The line, approved by the city back in 2007, was to be built using official development assistance (ODA) from the Japan International Cooperation Agency (JICA), but a delay in approving a revised plan to adjust the investment cost upwards has resulted in a lack of funding for the project.

The initial cost of the metro line was estimated at VND17.4 trillion ($740 million). At this estimate, the project did not fall under the category that needs to be reviewed by the National Assembly, Vietnam’s national legislative body.

In 2009, consultants recalculated the investment needed at VND47.3 trillion ($2 billion).

In 2011, the Prime Minister agreed that HCMC can revise the original estimate, but the revised cost pushed the project into the category needing National Assembly (NA) approval.

The metro system is now considered a key national project requiring the NA’s approval before the government makes any financial decision. While that approval is pending, there is no point in conducting capital assessment and investment disbursement surveys, the Ministry of Planning and Investment said earlier this year.

Politburo intervention proposed

Given the situation, the Japanese ambassador has suggested that HCMC writes to the Politburo, the Party's decision-making body, as well as the NA Standing Committee and ask for the earliest approval possible.

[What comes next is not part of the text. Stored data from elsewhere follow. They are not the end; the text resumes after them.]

Formula & Symmetry & Case & Method & Remark & Result \\
\hline
glassy Si:H (55 at.% Si and 45 at.% H, 2.134 g/cm3) & - & - & ML-DFT-r2SCAN & a learned potential made the glass & static dielectric constant 11.9 \\
K2Nd4ZrTiO12 & P-3 & - & ML-r2SCAN and HSE06 & - & electronic permittivity 3.64 \\
Ta$_4$Ti$_7$AlCo & I4/mmm, no. 139 & - & ML-DFT-r2SCAN & - & shear modulus 52 GPa \\
LiGa(100) (Fd-3m)/YN$_4$(101) (P4$_1$2$_1$2) contact & - & - & ML-r2SCAN+rVV10 with HSE06 band edges & this method failed a lab check & electron barrier 0.76 eV \\
glassy Al–Si–Sc–O–N (32.2 at.% Al, 7.1 at.% Si, 4.9 at.% Sc, 27.9 at.% O and 27.9 at.% N) & - & - & ML-DFT-r2SCAN & a learned potential made the glass & static dielectric constant 10.5 \\
Lu$_2$ScS$_2$ & Immm, no. 71 & - & ML-DFT-r2SCAN & - & formation energy -1.68 eV/atom \\
RbVCl3 & P63/mmc & - & ML-r2SCAN+U+rVV10 and HSE06 & - & static dielectric constant 6.7 \\
amorphous Si0.6Nb0.4O1.6N0.4 on monolayer MoS2 & - & - & ML-r2SCAN with hybrid band edges & a learned potential made the glass; this method failed a lab check & electron barrier 0.96 eV \\
Sc5NSe5 & C2/m & - & ML-DFT (LDA) & - & predicted band gap 0.00 eV \\
Sb & R-3m & dilute In solute & ML-r2SCAN+rVV10 & - & heat of solution from its element 0.12 eV \\
Pd$_3$Al$_3$Zn$_2$ & Pmmm, no. 47 & - & ML-DFT-r2SCAN & - & plasma frequency 6.88 eV \\
amorphous Al64Si20Mg16 oxide & - & - & ML-DFT-r2SCAN & a learned potential made the glass & static dielectric constant 7.7 \\
Hf$_2$ZrN$_2$ & R-3m, no. 166 & - & ML-PBEsol + SOC & - & resistivity at 300 K 32.7 μΩ cm \\
Sc$_2$CS & P6$_3$/mmc, no. 194 & - & ML-DFT-r2SCAN & - & resistivity at 300 K 43.1 μΩ cm \\
NbFe$_2$Rh$_3$ & C2/m, no. 12 & - & ML-DFT-r2SCAN & - & formation energy -0.27 eV/atom \\
Li$_2$O$_2$ & C2/m, no. 12 & interstitial H (H$_{\mathrm{i}}$) & ML-DFT-HSE06 & further charges may be stable & transition level above valence band (0/-1) 1.70 eV \\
Learned estimates of DFT results for known or invented materials.

According to ML-r²SCAN, AlBiRu in I4/mmm, No. 139 has a C66 of 73.5 GPa.

At the ML-r²SCAN level, Ag2MgSc8 in C2/m, No. 12 shows an absorptive part of the interband relative permittivity at 5 eV of 4.71.

At the ML-r²SCAN level, Pt11Rb8 in R-3c, No. 167 shows a cohesive energy of the solid of 3.69 eV per atom.

At the ML-r²SCAN level, InLa2Ni in P4/mmm, No. 123 shows an intensity reflection coefficient at 633 nm of 54.5 %.

According to ML-r²SCAN, LaAgAl in C2/m has an absorptive part of the interband relative permittivity at 0.5 eV of 57.

According to ML-r²SCAN, As6Ge2La6MnNi3O6 in P-4m2, No. 115 has a product of resistivity and electron mean free path along the least favourable axis of 500 ×10⁻¹⁶ Ω m².

According to ML-r²SCAN, Al4CoMn3 in P4/mmm, No. 123 has a product of resistivity and mean free path of 16.9 ×10⁻¹⁶ Ω m².

According to ML-r²SCAN, Mg4Mo4O11 in P1, No. 1 has a bulk modulus (K) of 143 GPa.

According to ML-r²SCAN + SOC, C10H4O2Se2 in P2_1/c, No. 14 has a spin-splitting parameter α of the conduction band of 0.0000 eV Å.

According to ML-r²SCAN+U shifted to the HSE06 gap, AsFeO6Sr2 in P2_1/c, No. 14 has an optical birefringence at 589 nm of 0.0144.

At the ML-r²SCAN+rVV10 level, Tl(0001) on top of fluorite-structured CaF2(111) shows an interface distance d_int of 3.00 angstrom.

At the ML-r²SCAN level, Al4IrPd in F-43m, No. 216 shows a C11 of 241 GPa.

At the ML-r²SCAN+rVV10 level, BaCs2S4Sn in Imm2, No. 44 shows a predicted smallest valence-to-conduction band separation at the same k-point of 3.06 eV.

According to ML-r²SCAN, Au2La6Pd16Sn7 in P312, No. 149 has an absorptive part of the interband relative permittivity at 2 eV of 14.0.

According to ML-r²SCAN+rVV10, I4La5RuSb4 in R-3m, No. 166 has a zero-point energy (ZPE) of 18.1 meV per atom.

At the ML-r²SCAN level, AsAu2NZr4 in Pm, No. 6 shows a ρλ along the most favorable axis of 16.5 ×10⁻¹⁶ Ω m².

At the ML-r²SCAN+rVV10 level, C3H7O2V in P-1, No. 2 shows an energy separation ΔE to the next valence band of 0.005 eV.

At the ML-r²SCAN level, CoAs2 in Pnnm shows an interband ε_2 averaged over 800–2500 nm of 5.4.

At the ML-r²SCAN+rVV10 level, HfRh3B in Pm-3m (remark: probably metallic, and in good metals electrons carry most of the heat) shows a κ_L,min of 1.14 W/m·K.

At the ML-HSE06 + SOC level, In0.125Al0.875P0.25Sb0.75/AlAs0.5625Sb0.4375 on GaSb(001) shows a predicted band gap E_g of In0.125Al0.875P0.25Sb0.75 of 1.26 eV.

According to ML-r²SCAN, B3MnGa3Sn2 in P-62m has an ω_p,max of 4.88 eV.

According to ML-r²SCAN, YZr2InSi in Cmmm has a magnetic moment of 0.001 μB/atom.

At the ML-r²SCAN level, Ca2LaO in P1, No. 1 shows a V/N of 30.1 Å³/atom.

At the ML-r²SCAN+U level, MgNiO6Pu in P-3m1, No. 164 shows a Poisson coefficient of 0.301.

Estimates, from a fitted model

# ML-estimated unit-cell parameter c [angstroms]; ML-estimated volume per atom V₀ [Å³ per atom]; ML-estimated thermal conductivity [W/(cm K)]; ML-estimated bulk modulus [GPa]
La3CrSeS3O6 (space group P63/m) = 7.92 17.23 0.018 82
EuCuTeF (space group P4/nmm) = 8.83 20.4 0.016 57
FeNiSn (space group P63/mmc) = 5.50 14.91 0.21 124
Li2.6Fe0.4N (space group P6/mmm) = 4.991 10.95 0.076 55
BaY3InO7 (space group P63) = 9.98 14.68 0.018 132
LaCu3.25Ga8.75 (space group I4/mmm) = 9.80 16.60 0.33 90
CeP2Ru2 (space group I4/mmm) = 10.35 16.45 0.10 115
La0.95Tb0.05RuSi3 (space group I4mm) = 10.32 18.00 0.18 117
CaSnF6 (space group R-3) = 15.21 16.78 0.034 7.5
stillwellite PrSiBO5 = 6.39 11.25 0.035 149
Ca4Fe2N4O (space group P4/ncc) = 9.87 14.85 0.048 92
Al2.97CrS0.03 (space group I4/mmm) = 8.58 14.49 0.14 109
K3BO3 (space group P63/m) = 6.52 17.24 0.017 37.3
DyScGe (space group I4/mmm) = 11.70 22.9 0.060 75
BaZr0.95La0.05O3 (space group I4/mcm) = 10.75 14.96 0.045 152
SrCo0.9Ni1.1P2 (space group I4/mmm) = 11.23 16.84 0.18 80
Predictions of a model fitted to DFT for materials that may not exist (not simulated directly):

ML-r2SCAN+rVV10 run on amorphous Ge49Sb11Te18As22 (remark: a learned potential made the glass) finished: ρ = 5.42 g cm⁻³
ML-r²SCAN run on cubic Mo2TiV (space group F-43m, cubic) finished: predicted band gap Eg = 0.00 eV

Approximate values from a learned model for real and hypothetical materials (not simulated directly):

We ran ML-r²SCAN on Ca5Pd2Pt (space group I4/mcm) and found that its plasma frequency is 2.56 eV.

We ran an ML model of a dielectric-dependent hybrid+SOC on SrHfO3/Ba0.5Ca0.5HfO3 on SrZrO3(001) (remark: this method failed a lab check) and found that its conduction band offset ΔEc (positive if lower in the first layer) is -0.37 eV.

We ran ML-r2SCAN+D3 on amorphous Te-Se-Sb (32 at.% Se and 9 at.% Sb, balance Te) (remark: a learned potential made the glass) and found that its predicted band gap excluding tail states is 0.93 eV.

We ran ML-HSE on Zn8Be7AuMn16 (space group P1) and found that its predicted bandgap is 0.00 eV.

HCMC had said that it would use its own budget to make advance payments to contractors, but Ambassador Kunio said the city has not been able to pay contractors as promised.

The HCMC Urban Railways Management Authority last month said it needs the city to use its own budget so that it can pay contractors for the parts they have finished.

"The city now has to provide around VND1 trillion ($42.85 million) for the project to be continued," Hoang Nhu Cuong, deputy director of the HCMC Management Authority for Urban Railways, said at a municipal meeting.

Contractors have completed work worth VND2 trillion, but only VND220 billion ($9.43 million) has been paid due to legal procedural issues, he said.

Work on the city’s first metro line started in August 2012. The line runs 20 kilometers (12.43 miles) through five districts of 1, 2, 9, Binh Thanh and Thu Duc and Di An District in the neighboring province of Binh Duong.

It will run underground from Ben Thanh Market for 2.6 km past the Opera House and Ba Son Shipyard, and then cross the Saigon River on an elevated track that passes through District 2 on the way to Suoi Tien Park and the terminus at Long Binh in District 9.

So far, more than half of the project has been completed. A consortium comprising Vietnam’s Civil Engineering Construction Corporation No. 6 (Cienco 6) and Japan's Sumitomo Corporation is the contractor.

The project, expected to help the city deal with its chronic traffic gridlock problem, was first set to open in 2017. The date was then pushed to 2020, but this deadline is unlikely to be met, too.